> _YOUR TASK_
Use the notebook excerpt on feature selection and model building to answer these questions.
(a) Which column is named as the target feature?
(b) What title is given to the heatmap plot?
(c) Which two datasets are merged as the developmental dataset?

> _SOURCE PASSAGE_
=== Begin Enclosure ===
At this stage my prediction features are: weather, atemp, humidity, year, month, hr_of_day, and weekday, while my target feature is count

In [21]:
# calculate the correlation matrix
corr = training.corr()

# plot the heatmap
fig, ax = plt.subplots(figsize=(15,15))
g = sns.heatmap(corr, cbar = True, square = True, annot = False, cmap="Set1",
           xticklabels = corr.columns.values,
           yticklabels = corr.columns.values, ax = ax)

plt.setp(ax.get_xticklabels(), rotation=90, fontsize = 14)
plt.setp(ax.get_yticklabels(), fontsize = 14)
plt.title('Correlation Table of features with target', fontsize = 22)

plt.show()
In [22]:
## Remove variable with near-zero correlation to count, and resolve multilinearity
training = training.drop(['season', 'holiday', 'workingday','temp', 'windspeed','day_of_week'], 1)
val = val.drop(['season', 'holiday', 'workingday','temp', 'windspeed','day_of_week'], 1)
test = test.drop(['season', 'holiday', 'workingday','temp', 'windspeed','day_of_week'], 1)
In [23]:
## Define the x and y variables
training_X = training.drop('count', 1)
training_y = training['count']
val_X = val.drop('count', 1)
val_y = val['count']
test_X = test.drop('count', 1)
test_y = test['count']

## merge training and val dataset as developmental dataset
dev_X = training_X.append(val_X).reset_index(drop=True)
dev_y = training_y.append(val_y).reset_index(drop=True)

Model building plan

A variety of prediction models will be built using different algorithims. Then I will pick the most ideal model based on factors such as: low root mean squared error, and its ability to generalize to new data.
=== End Enclosure ===
> _DATASET EXTRACT_
=== Begin Enclosure ===
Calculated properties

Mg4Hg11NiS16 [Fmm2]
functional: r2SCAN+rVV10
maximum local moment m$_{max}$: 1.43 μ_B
=== End Enclosure ===
> _WRITTEN ANSWER_
(a) The target feature is count.
(b) The title is "Correlation Table of features with target".
(c) The training and val datasets are merged.